On the 4th, a research team at Kobe University reported in a paper recently published in the journal Communications Earth & Environment that magma appears to be slowly refilling the subsurface beneath the ancient eruption site of the Kikai Caldera, located near Io Island in the Ryukyu Islands of Kagoshima Prefecture, Japan.
About 7,300 years ago, the Kikai Caldera expelled roughly 160 cubic kilometers of volcanic material in a single eruption. For comparison, the 1980 eruption of Mount St. Helens in the United States released less than 1 cubic kilometer, while the 1991 eruption of Mount Pinatubo in the Philippines produced around 10 cubic kilometers. The scale of Kikai was extraordinary.
That eruption carved out an enormous crater on the seafloor, large enough to swallow a mid-sized city. Even after the eruption, over roughly 3,900 years, magma continued to break through the caldera floor, building what is now the world’s largest lava dome, with a volume of 32 cubic kilometers.
The goal of the new study was to map the location where magma is being supplied to this lava dome.
Lead geophysicist Nobukazu Seama stressed, "To understand how giant caldera eruptions occur, we first need to know how such large volumes of magma can accumulate."
Working with the Japan Agency for Marine-Earth Science and Technology (JAMSTEC), the team installed 39 underwater sensors along a 175-kilometer seismic refraction survey line crossing the caldera. They then fired sound waves into the seafloor using air guns mounted on a research vessel and analyzed more than 12,000 seismic wave records to reconstruct a three-dimensional image of the structures beneath the seabed.
Bathymetric map of the study area. The red solid line on the map indicates the seismic refraction survey line, and the Kikai Caldera volcano lies within the rectangular area. / Graphic: Communications Earth & Environment

This approach allowed the researchers to obtain detailed images of what lies beneath the seafloor of the Kikai Caldera.
Their analysis found that the magma reservoir that fed the past super-eruption has remained active even thousands of years later.
Chemical analyses also showed that the composition of magma within the lava dome differs from that of the material erupted in the past.
Seama explained, "This suggests that the magma currently present in the reservoir beneath the lava dome is likely newly replenished magma."
The team estimates that, on average, more than 8.2 cubic kilometers of magma has flowed into the system every 1,000 years.
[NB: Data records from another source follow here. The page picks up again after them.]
r2SCAN+rVV10 predicts that CsNaPbO3 in C2/c has a calculated band-gap energy of 1.40 eV.
DFT-HSE06 predicts that Cs4InI5 in P4 has a calculated band-gap energy of 3.46 eV.
G0W0 with spin-orbit coupling gives Ag2HgSnSe2S2 in C2 a calculated band-gap energy of 0.65 eV.
DFT-HSE06 predicts that CaSbO2Cl in P2_1/m has a calculated band-gap energy of 4.35 eV.
DFT-HSE06 predicts that C2H7B7P2ICl in P2_1/c has a calculated band-gap energy of 4.35 eV.
DFT-HSE06 gives Mg2SnF6 in P-31m a calculated band-gap energy of 5.49 eV.
DFT-HSE06 gives C6H12PN3 in R3m a calculated band-gap energy of 5.11 eV.
r2SCAN+U predicts that åkermanite-type Sr2CoSi2O7 has a calculated band-gap energy of 3.68 eV.
evGW0 predicts that Rb2Sn2O3 in R-3m has a calculated band-gap energy of 2.59 eV.
DFT-HSE06 predicts that calcite-type GaBO3 has a calculated band-gap energy of 6.24 eV.
GW (G0W0@HSE06) gives Ca4N2S in Cmcm a calculated band-gap energy of 2.34 eV.
DFT-HSE06 gives Sb3Te2Se in P-3m1 a calculated band-gap energy of 0.00 eV.
DFT-r2SCAN predicts that YSc2O4 in Pm has a calculated band-gap energy of 0.00 eV.
DFT-HSE06 gives LiNi3AlO5 in Cm a calculated band-gap energy of 4.88 eV.
DFT-HSE06 predicts that AgBC4N4 in P-43m has a calculated band-gap energy of 5.99 eV.
DFT-HSE06 gives hexagonal Li3P in P6_3/mmc a calculated band-gap energy of 1.30 eV.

Given the time elapsed since the last major eruption, they conclude that a substantial volume of magma has accumulated. They also estimate that the magma reservoir may now have a volume of about 220 cubic kilometers.
The paper notes, "The process in which melt is reinjected into a shallow magma reservoir located directly beneath the caldera may represent a stage that leads to a future giant caldera-forming eruption."
The pattern of magma recharge at the Kikai Caldera is essentially the same as the large, shallow magma systems observed beneath Yellowstone in the United States and Lake Toba in Indonesia.
The researchers pointed out, "The reinjection of magma into a reservoir directly beneath the caldera may be a stage that leads to a giant caldera eruption. Monitoring decreases in seismic wave velocities and gathering information on such changes could provide important indicators of an impending giant caldera eruption," emphasizing the need to establish a long-term monitoring system.